Voltage Control based on ISS Neural Certificates
We Developed methods for stabilizing large scale power systems based on Input-to-State Stability (ISS) Lyapunov-based neural certificate, by treating a large system as an interconnection of smaller subsystems. Each ISS Lyapunov function of subsystem could be collected to prove the global stability of power system.
We demonstrate NeuralISS using three examples - Power systems, Platoon, and Drone formation control, and show that NeuralISS can find certifiably stable controllers for networks of size up to 100 subsystems. Compared with centralized neural certificate approaches, NeuralISS reaches similar results in small-scale systems, and can generalize to large scale systems that centralized approaches cannot scale up to. Compared with LQR, NeuralISS can deal with strong coupled networked systems like the microgrids, and reaches smaller tracking errors on both small and large scale systems. Compared with RL (PPO, LYPPO, MAPPO), our algorithm achieves similar or smaller tracking errors in small systems, and can hugely reduce the tracking errors in large systems (up to 75%).

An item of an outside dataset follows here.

{"formula": "Sc2InTe", "sg": "R-3m", "xc": "HSEsol", "elastic Debye temperature [K]": 271.1}
{"formula": "Li7Sn", "sg": "P-1", "xc": "DFT-PBEsol", "elastic Debye temperature [K]": 287.8}
{"formula": "NiZnAs", "sg": "P4/nmm", "xc": "PET-OMat-S (machine-learned potential)", "elastic Debye temperature [K]": 319.1}
{"formula": "K4Na2PBi", "sg": "P-6m2", "xc": "DFT-r2SCAN", "elastic Debye temperature [K]": 199.3}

In our experiments, we consider a power distribution system that consists of 8 buses. The buses are arranged in a line, each one is connected to a static generator. The nominal controller is similar to the droop control and is a proportion controller on the voltage deviation, u_i(t) = c_i(v_i(t)-1) (where c_i is a constant). This proportion controller is a standard controller used in practice.